Not everyone needs to master calculus. But I think everyone should be able to do at least handle addition, subtraction, multiplication, division, and some simple algebra.

Issues with teachers not being able to handle basic math may have some root causes in teacher schools. A recent article reports that U.S. Teachers Not Well Prepared to Teach Mathematics:

In a seminal study of international teacher preparation released today, researchers found a striking parallel between future U.S. teachers’ knowledge of mathematics content and the performance of the students they teach.
Led by education and mathematics experts at Michigan State University (MSU), the Teacher Education Study in Mathematics (TEDS-M) is an international examination of how math teachers at both elementary and middle school levels are trained.

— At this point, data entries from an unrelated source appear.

Relaxed structures: Sr3Ti2SnO9

Biaxial strain was applied to Sr3Ti2SnO9 in the (001) plane. Positive strain is tensile. The atoms and the rest of the lattice relaxed, so that the only stress is the imposed one.

Sr3Ti2SnO9 (P4/mmm), +1.5% biaxial strain in the (001) plane, relaxed in PBE (VASP):
{"group": "P4/mmm", "cell": {"a": 4.066, "c": 11.871}, "sites": [["O", "1d", 0.5, 0.5, 0.5], ["O", "2f", 0, 0.5, 0], ["O", "2h", 0.5, 0.5, 0.1746], ["O", "4i", 0, 0.5, 0.3374], ["Sn", "1c", 0.5, 0.5, 0], ["Sr", "1b", 0, 0, 0.5], ["Sr", "2g", 0, 0, 0.1758], ["Ti", "2h", 0.5, 0.5, 0.3368]]}

Sr3Ti2SnO9 (P4/mmm), +3% biaxial strain in the (001) plane, relaxed in PBE (VASP):
{"group": "P4/mmm", "cell": {"a": 4.126, "c": 11.779}, "sites": [["O", "1d", 0.5, 0.5, 0.5], ["O", "2f", 0, 0.5, 0], ["O", "2h", 0.5, 0.5, 0.1746], ["O", "4i", 0, 0.5, 0.3375], ["Sn", "1c", 0.5, 0.5, 0], ["Sr", "1b", 0, 0, 0.5], ["Sr", "2g", 0, 0, 0.1758], ["Ti", "2h", 0.5, 0.5, 0.3368]]}

Sr3Ti2SnO9 (P4/mmm), +4.5% biaxial strain in the (001) plane, relaxed in PBE (VASP):
{"group": "P4/mmm", "cell": {"a": 4.186, "c": 11.698}, "sites": [["O", "1d", 0.5, 0.5, 0.5], ["O", "2f", 0, 0.5, 0], ["O", "2h", 0.5, 0.5, 0.1746], ["O", "4i", 0, 0.5, 0.3374], ["Sn", "1c", 0.5, 0.5, 0], ["Sr", "1b", 0, 0, 0.5], ["Sr", "2g", 0, 0, 0.1757], ["Ti", "2h", 0.5, 0.5, 0.3368]]}

Sr3Ti2SnO9 (P4/mmm), +4.5% biaxial strain in the (001) plane, relaxed in r2SCAN (VASP):
{"group": "P4/mmm", "cell": {"a": 4.149, "c": 11.607}, "sites": [["O", "1d", 0.5, 0.5, 0.5], ["O", "2f", 0, 0.5, 0], ["O", "2h", 0.5, 0.5, 0.1736], ["O", "4i", 0, 0.5, 0.337], ["Sn", "1c", 0.5, 0.5, 0], ["Sr", "1b", 0, 0, 0.5], ["Sr", "2g", 0, 0, 0.1746], ["Ti", "2h", 0.5, 0.5, 0.3364]]}

Sr3Ti2SnO9 (P4/mmm), +4.5% biaxial strain in the (001) plane, other dimensions held, relaxed in PBE (VASP):
{"group": "P4/mmm", "cell": {"a": 4.186, "c": 11.973}, "sites": [["O", "1d", 0.5, 0.5, 0.5], ["O", "2f", 0, 0.5, 0], ["O", "2h", 0.5, 0.5, 0.1752], ["O", "4i", 0, 0.5, 0.3376], ["Sn", "1c", 0.5, 0.5, 0], ["Sr", "1b", 0, 0, 0.5], ["Sr", "2g", 0, 0, 0.1766], ["Ti", "2h", 0.5, 0.5, 0.337]]}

The article continues later with:

The study reveals that middle school mathematics teacher preparation is not up to the task. U.S. future teachers find themselves straddling the divide between the successful and the unsuccessful, leaving the U.S. with a national choice of which way to go.
The findings of TEDS-M additionally revealed that the preparation of elementary teachers to teach mathematics was comparatively somewhat better as the U.S. found itself in the middle of the international distribution, along with other countries such as the Russian Federation, Germany and Norway, but behind Switzerland, Taiwan and Singapore.
“Our future teachers are getting weak training mathematically and are not prepared to teach the demanding curriculum needed for U.S. students to compete internationally,” said William Schmidt, Ph.D., MSU Distinguished Professor of Education and Statistics, who directed the Study.


It is no wonder that many students are graduating from public high schools without the basic skills needed to survive in our high tech world. Too many teachers can't teach them.

(Hat tip: Homeschool Math Blog)

Technorati tags: children, education, government schools, children, public school, public education


Professor Homunculus said...

Yes, sad, isn't it? I wouldn't blame it on the teachers, though. The way they were taught would probably beat the curiosity out of the best of us.

You are so right about math helping to instill logical thought in people. Unfortunately, what we have in school is not math, it's math ed.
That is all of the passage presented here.